PROBLEM TO WORK ON
Search the entries for the word "below" and return every line where it is found.

————

DFT results

According to r2SCAN+rVV10 with HSE06 band edges, arsenic on the aluminum site (As_{Al}) in chalcopyrite In0.5Al0.5As has a zero-phonon line for hole capture in charge state 0 of 0.96 eV, a Franck–Condon shift for hole capture at charge 0 of 0.13 eV, an average phonon energy ⟨ħω⟩ for hole trapping at a defect of charge 0 of 26 meV, a Huang–Rhys factor S (lower bound, hole capture, q = 0) of 5.1, a classical barrier for nonradiative hole capture in charge state 0 of 1.29 eV and an emission maximum assuming radiative hole capture by a center of charge 0 of 0.82 eV.
At the HSE06 level, a gold dopant on a gallium site (Au_{Ga}) in β-Ga2O3 (site multiplicity 4, Wyckoff letter i, coordinates 0.34, 0, 0.19) shows a PL band width W(300 K) for electron capture by the +1 state of 0.72 eV.
At the HSE06 level, the complex formed by a silicon dopant on an aluminum site and a vacancy on the aluminum sublattice (Si_{Al}–V_{Al}) in θ-Al2O3 (remark: the host may rearrange around Si_Al–v_Al(+2); v_Al(+2) can rearrange into a lower defect; the host may rearrange around v_Al(+2)) shows a binding energy Eb for Fermi energy at the valence band edge (isolated defects minus complex) of -0.99 eV.
According to r2SCAN+U, the Mn2Ca4O7(201) surface (#64) (top layer CaO, then 2 O, Ca, Mn and O) has an unoccupied surface-state position below the conduction band edge of 0.13 eV and a directionally averaged tensile surface stress of 0.9 N/m.
According to HSE06, the complex formed by a manganese dopant on a gallium site and a tin dopant on a gallium site (Mn_{Ga}–Sn_{Ga}) in GaN has a binding energy Eb for Fermi energy at the valence band edge (isolated defects minus complex) of -0.79 eV, a binding energy Eb for Fermi energy at mid-gap (isolated defects minus complex) of 0.47 eV, a binding energy Eb for Fermi energy at the conduction band edge (isolated defects minus complex) of 0.47 eV and a binding energy Eb for neutral defects (isolated defects minus complex) of 2.07 eV.
According to r2SCAN, the AlCo2Ho6(011) surface (#71) (top layer a half-occupied layer of Al, then Ho) has a work function Φ of 3.2 eV.
At the r2SCAN with HSE06 band edges level, a vacancy on the oxygen sublattice (V_{O}) in WLu6O12 (#148) (crystallographic site 18f, atomic coordinates (0.03, 0.22, 0.4)) (remark: further charges may be stable) shows a (+1/+2) defect level above the top of the valence band of 3.23 eV and a (+1/+2) defect level below the bottom of the conduction band of 1.08 eV.
At the r2SCAN with HSE06 band edges level, Nd vacancy in NdGa3(BO3)4 (R32) (in the growth that favours it most) (remark: further charges may be stable) shows a defect formation energy E^f for a mid-gap Fermi level of 0.76 eV.
At the r2SCAN level, BiIn5 (#155) shows a minimum In–In interatomic distance of 3.28 Å and a closest In–Bi contact distance of 3.36 Å.
According to r2SCAN with HSE06 band edges, a nitrogen dopant on an oxygen site (N_{O}) in LiCl·H2O (#63) (remark: further charges may be stable) has a number of unpaired spins in charge state +3 of 0.00, a number of unpaired spins in charge state +1 of 0.00, a number of unpaired spins in charge state 0 of 1 and a number of unpaired spins in charge state -1 of 0.00.
At the r2SCAN+rVV10 with HSE06 band edges level, SI2O6 (#15) (remark: only lower bounds) shows a p-type Fermi-level pinning energy relative to the valence band maximum of 0.37 eV.
According to r2SCAN, the AlV3C2(0001) surface (#194) (top layer Al, then V and, on the other side, top layer V, then C) has a mean specific surface energy of 2.42 J m-2 and an isotropic part of the mean tensile surface stress of 0.4 N/m.
According to r2SCAN with HSE06 band edges, an interstitial hydrogen atom (H_{i}) in dmitryivanovite (Al2CaO4) (at the allowed chemical potentials that minimize its formation energy) has a defect formation energy E^f for a mid-gap Fermi level of 0.94 eV.
According to r2SCAN with HSE06 band edges, Mg on Na's site in antifluorite Na2S (Fm-3m) (in the growth that favours it most) has a defect formation energy E^f for a mid-gap Fermi level of -0.71 eV.
According to r2SCAN+rVV10, Nb2CuS6 (#12) has an interlayer distance in the bulk crystal of 5.91 Å and a min. interlayer contact length of 3.42 Å.
At the r2SCAN+rVV10 with HSE06 band edges level, Si on Ga's site in CaGa2Se4 (I422) (in the growth that favours it most) (remark: further charges may be stable) shows a defect formation energy E^f for a mid-gap Fermi level of 0.18 eV.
[hybrid DFT (HSE06)] rhombohedral Ga7Te10 (R32), Cu_Ga defect (site 2 of 3), 1 out of 14: lattice constant a = 14.76 Å, lattice constant c = 17.80 Å, mean distance from the doped site to its 4 nearest neighbours = 2.625 Å, change in volume per atom = 0.691 %
[DFT (r2SCAN)] WPd4 (R-3m), Pt substituting for Pd (next to 12 Pd), 1 in 28: lattice constant a = 2.773 Å, lattice constant c = 33.91 Å, mean distance from the doped site to its 12 nearest neighbours = 2.782 Å, change in volume per atom = 0.040 %
[DFT (r2SCAN)] α-GaAgO2 (R-3m), Hf_Ga defect, 1 out of 7: lattice constant a = 3.018 Å, lattice constant c = 19.02 Å, mean distance from the doped site to its 6 nearest neighbours = 2.085 Å, change in volume per atom = 4.459 %
[DFT (r2SCAN)] tetragonal Zn4PdPt3Ca2 (P-4m2), Li_Zn defect (site 2 of 3), 1 out of 16: lattice constant a = 4.154 Å, lattice constant c = 10.65 Å, mean distance from the doped site to its 4 nearest neighbours = 2.578 Å, change in volume per atom = -0.222 %
[r²SCAN+D3(BJ)] trigonal GaIn2Se2S (P3m1), Br_Se defect (site 2 of 4), 1 out of 16: lattice constant a = 3.876 Å, lattice constant c = 24.72 Å, mean distance from the doped site to its 3 nearest neighbours = 2.856 Å, change in volume per atom = 0.141 %
[DFT (r2SCAN)] Ru9Ir (P-6m2), Au substituting for Ru (site 3 of 5), 2.78% Au: lattice constant a = 2.710 Å, lattice constant c = 21.46 Å, mean distance from the doped site to its 12 nearest neighbours = 2.715 Å, change in volume per atom = 0.619 %
[DFT (r2SCAN)] trigonal Ir5Ru7 (P3m1), Co_Ru defect (site 4 of 7), x_Co = 14.3%: lattice constant a = 2.710 Å, lattice constant c = 25.71 Å, mean distance from the doped site to its 12 nearest neighbours = 2.631 Å, change in volume per atom = -1.268 %
[DFT (r2SCAN)] tetragonal Ru5Nb3B2 (P4/mbm), P_B defect, 1 out of 8: lattice constant a = 9.486 Å, lattice constant c = 2.992 Å, mean distance from the doped site to its 6 nearest neighbours = 2.249 Å, change in volume per atom = 1.448 %
[DFT (PBEsol)] Sr2TiCrO6 (Fm-3m): lattice constant a = 7.676 Å
[DFT (r2SCAN)] cubic AlSb (F-43m), Se_Al defect, 1 out of 27: lattice constant a = 6.192 Å, mean distance from the doped site to its 4 nearest neighbours = 2.852 Å, change in volume per atom = 0.666 %
[DFT (r2SCAN)] monoclinic Cu2SiTe3 (Cc), As_Te defect (site 3 of 3), 1 out of 18: lattice constant a = 7.204 Å, lattice constant b = 12.53 Å, lattice constant c = 7.214 Å, mean distance from the doped site to its 4 nearest neighbours = 2.340 Å, change in volume per atom = -1.481 %
[DFT (r2SCAN)] Sc4HfAl2 (R-3m): lattice constant a = 4.861 Å, lattice constant c = 21.97 Å, density = 4.569 g/cm³, mean distance to the nearest neighbour = 2.880 Å, shortest distance between two atoms = 2.821 Å
[DFT (r2SCAN)] gamma'-MoC (P63/mmc), Ti_Mo defect (site 1 of 2), 1 out of 16: lattice constant a = 2.922 Å, lattice constant c = 11.34 Å, mean distance from the doped site to its 6 nearest neighbours = 2.221 Å, change in volume per atom = 0.232 %
[hybrid DFT (HSE06)] monoclinic GeO2 (C2/m): lattice constant a = 13.63 Å, lattice constant b = 2.861 Å, lattice constant c = 4.503 Å, density = 5.940 g/cm³, mean distance to the nearest neighbour = 1.881 Å, β of the conventional cell = 92.48 °; vs observed: GeO2 (amorphous): density 3.65 g/cm³ (293 K)
[DFT (r2SCAN)] monoclinic NbInSr2O6 (P21/c), Ge_Nb defect, 1 out of 4: lattice constant a = 5.714 Å, lattice constant b = 5.737 Å, lattice constant c = 9.895 Å, mean distance from the doped site to its 6 nearest neighbours = 1.909 Å, change in volume per atom = -1.280 %
[DFT (r2SCAN)] tetragonal Hf2Ge (I4/mcm): lattice constant a = 6.609 Å, lattice constant c = 5.274 Å; vs observed: a = 6.574, c = 5.361 Å (CuAl2 type)
[r²SCAN+D3(BJ)] 3R-NbSe2, Ta_Nb defect, x_Ta = 8.33%: lattice constant a = 3.457 Å, lattice constant c = 19.19 Å, mean distance from the doped site to its 6 nearest neighbours = 2.580 Å, change in volume per atom = 0.092 %
[DFT (r2SCAN)] orthorhombic Si8C7Ge (Pmm2): lattice constant a = 3.136 Å, lattice constant b = 6.401 Å, lattice constant c = 9.058 Å
[DFT (r2SCAN)] hexagonal AgAu3 (P63/mmc): lattice constant a = 5.772 Å, lattice constant c = 4.863 Å
[DFT (r2SCAN)] trigonal Ca2SrO3 (P-3m1), S_O defect (next to 3 Ca and 3 Sr), 1 out of 12: lattice constant a = 3.542 Å, lattice constant c = 8.702 Å, mean distance from the doped site to its 6 nearest neighbours = 2.670 Å, change in volume per atom = 5.173 %
[DFT (r2SCAN)] monoclinic ordered Ga0.75Al0.25As (Cm), Se_As defect (site 1 of 4), x_Se = 25%: lattice constant a = 14.80 Å, lattice constant b = 4.214 Å, lattice constant c = 6.824 Å, mean distance from the doped site to its 4 nearest neighbours = 2.534 Å, change in volume per atom = 3.017 %
[DFT (PBEsol)] zircon-type VTmO4: lattice constant a = 7.054 Å, lattice constant c = 6.195 Å, density = 6.117 g/cm³, mean distance to the nearest neighbour = 1.799 Å, shortest distance between two atoms = 1.706 Å; vs observed: a = 7.071, c = 6.263 Å (zircon)
[DFT (r2SCAN)] orthorhombic Ga5Zr3 (Cmcm), Na_Zr defect (9-fold site), 1 out of 12: lattice constant a = 8.924 Å, lattice constant b = 7.117 Å, lattice constant c = 8.979 Å, mean distance from the doped site to its 9 nearest neighbours = 2.868 Å, change in volume per atom = 0.493 %
[hybrid DFT (HSE06)] monoclinic Mn2Na3SbO6 (C2/m): lattice constant a = 5.493 Å, lattice constant b = 9.483 Å, lattice constant c = 5.705 Å; vs observed: a = 5.49, b = 9.484, c = 5.711 Å (298 K, powder X-ray diffraction, on the paper's own axes)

————

RESPONSE TO THE TASK
According to r2SCAN+U, the Mn2Ca4O7(201) surface (#64) (top layer CaO, then 2 O, Ca, Mn and O) has an unoccupied surface-state position below the conduction band edge of 0.13 eV and a directionally averaged tensile surface stress of 0.9 N/m.
At the r2SCAN with HSE06 band edges level, a vacancy on the oxygen sublattice (V_{O}) in WLu6O12 (#148) (crystallographic site 18f, atomic coordinates (0.03, 0.22, 0.4)) (remark: further charges may be stable) shows a (+1/+2) defect level above the top of the valence band of 3.23 eV and a (+1/+2) defect level below the bottom of the conduction band of 1.08 eV.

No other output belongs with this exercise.